Anyway, about a year ago, I had a reasonably new tablet computer with a cracked screen that would have been *amazing* to use with this software. I wish I'd known about it ...
summary wrote:This application provides display and control of Android devices connected on USB (or over TCP/IP). It does not require any root access. It works on GNU/Linux, Windows and macOS.
As mentioned above, this could breathe new life to an android device that's either old or damaged (or both), though it would require an at least somewhat usable screen to enable the Developer Mode. I can see a lot of ways it could help including:
- Get access to Android-only apps in a native environment (run it right off your phone)
- Use of any of dozens of popular Electron applications without sacrificing a gig of RAM on your computer
- Avoiding security issues with installing some software programs on your computer (e.g. use a BitTorrent client at work)
- Play games on your computer (puzzles, chess, etc. should all work fine, not sure about very visual games)

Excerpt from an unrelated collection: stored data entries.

Computed values

With r2SCAN, we obtain for cesium calcium plutonium oxide (Cs<sub>2</sub>CaPu<sub>3</sub>O<sub>12</sub>) [No. 2] a distance to the convex hull of 22 meV/atom, an energy of cohesion of 5.21 eV atom⁻¹, a density of 6.06 g/cc and a formation enthalpy with spin-orbit coupling of -2.673 eV atom⁻¹.
With r2SCAN+rVV10, we obtain for Ba<sub>2</sub>SeS<sub>6</sub> [No. 2] a conduction-band effective mass of 1.20 m0.
With r2SCAN+rVV10, we obtain for Sr<sub>4</sub>SbSe<sub>2</sub>Cl [No. 139] a calculated band gap of 1.32 eV.
Calculations on ThTl<sub>2</sub>I<sub>4</sub>Br<sub>2</sub> [No. 12] with r2SCAN+rVV10 yield a thallium electric field gradient (V<sub>zz</sub>) of -3.97 ×10²¹ V/m², an asymmetry parameter η of the Tl EFG tensor of 0.23, a thorium electric field gradient (V<sub>zz</sub>) of -17.4 ×10²¹ V/m², an asymmetry parameter η of the Th EFG tensor of 0.40, an absolute value of the nuclear quadrupole coupling constant of thorium of 1311 MHz and a highest Th NQR frequency of 382 MHz.
Calculations on the Hf-Ta-Pd compound HfTa<sub>2</sub>Pd<sub>9</sub> [No. 139] with r2SCAN yield a ρλ figure of merit along the worst transport axis of 35.0 ×10⁻¹⁶ Ω m².
Calculations on the Sc-Mg-Pd-In compound Sc<sub>2</sub>MgPd<sub>4</sub>In [No. 123] with r2SCAN yield a magnesium electric field gradient (V<sub>zz</sub>) of 0.15 ×10²¹ V/m², an asymmetry parameter η of the Mg EFG tensor of 0.00, an absolute value of the nuclear quadrupole coupling constant of magnesium of 0.740 MHz, a highest Mg NQR frequency of 0.222 MHz, a palladium electric field gradient (V<sub>zz</sub>) of 1.65 ×10²¹ V/m² and an asymmetry parameter η of the Pd EFG tensor of 0.61.
With r2SCAN+rVV10 shifted to the HSE06 gap, we obtain for barium strontium telluride (BaSr<sub>2</sub>Te<sub>3</sub>) [No. 164] a real part of the refractive index at 589 nm with the electric field perpendicular to c of 2.50 and a refractive index for 589 nm light polarised parallel to the c-axis of 2.51.
With r2SCAN, we obtain for scandium neptunium titanium oxide (ScNpTiO<sub>6</sub>) [No. 102] a magnetization M of 0.22 Bohr magnetons per atom.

- Keeping your phone visible without taking up space on your desk
- Setup the camera on a tripod or for use in product photography without having to touch the screen (and maybe mess up the position) everytime you want to make a change
I didn't connect my Android device to the Internet *at any point* in the test below, so you can use this with phones that may not have all the latest security patches (so long as it's newer than API 21 (Android 5.0 / Lollipop).
Clipboard text is supported between both devices so you can copy and paste into and from your scrcpy window.
I had a fairly new Galaxy Tab and it required both enabling Developer Mode and USB Debugging (as discussed on the webpage). Beyond that, usage was very intuitive. Even though I get into some detailed functions below, that shouldn't scare anyone who avoids command-line interfaces from giving this a try.
My launch arguments
Code: Select all
scrcpy.exe --turn-screen-off --window-width 600 --window-height 960 --bit-rate 2M --rotation 0 --stay-awake
The settings above turn the screen off, sets the to my Galaxy Tab A (found with a breif web search), reduces the refresh rate just because my needs are minimal (it looks fine), turns off rotation, and the device doesn't go to sleep.
The test screen is actually 800 x 1280 but my screen isn't that tall and it looks fine at 75% size.
- Full screen video or intensive graphical apps (e.g. racing games)
- Multi-touch operations (not sure it's possible)
- Copy/paste images (like I did with text)
Would love to see a graphical front-end for the program to launch with common options. Would see a wider usage base and an amazingly useful and benefitial program to breathe new life into old or damaged phones and tablets.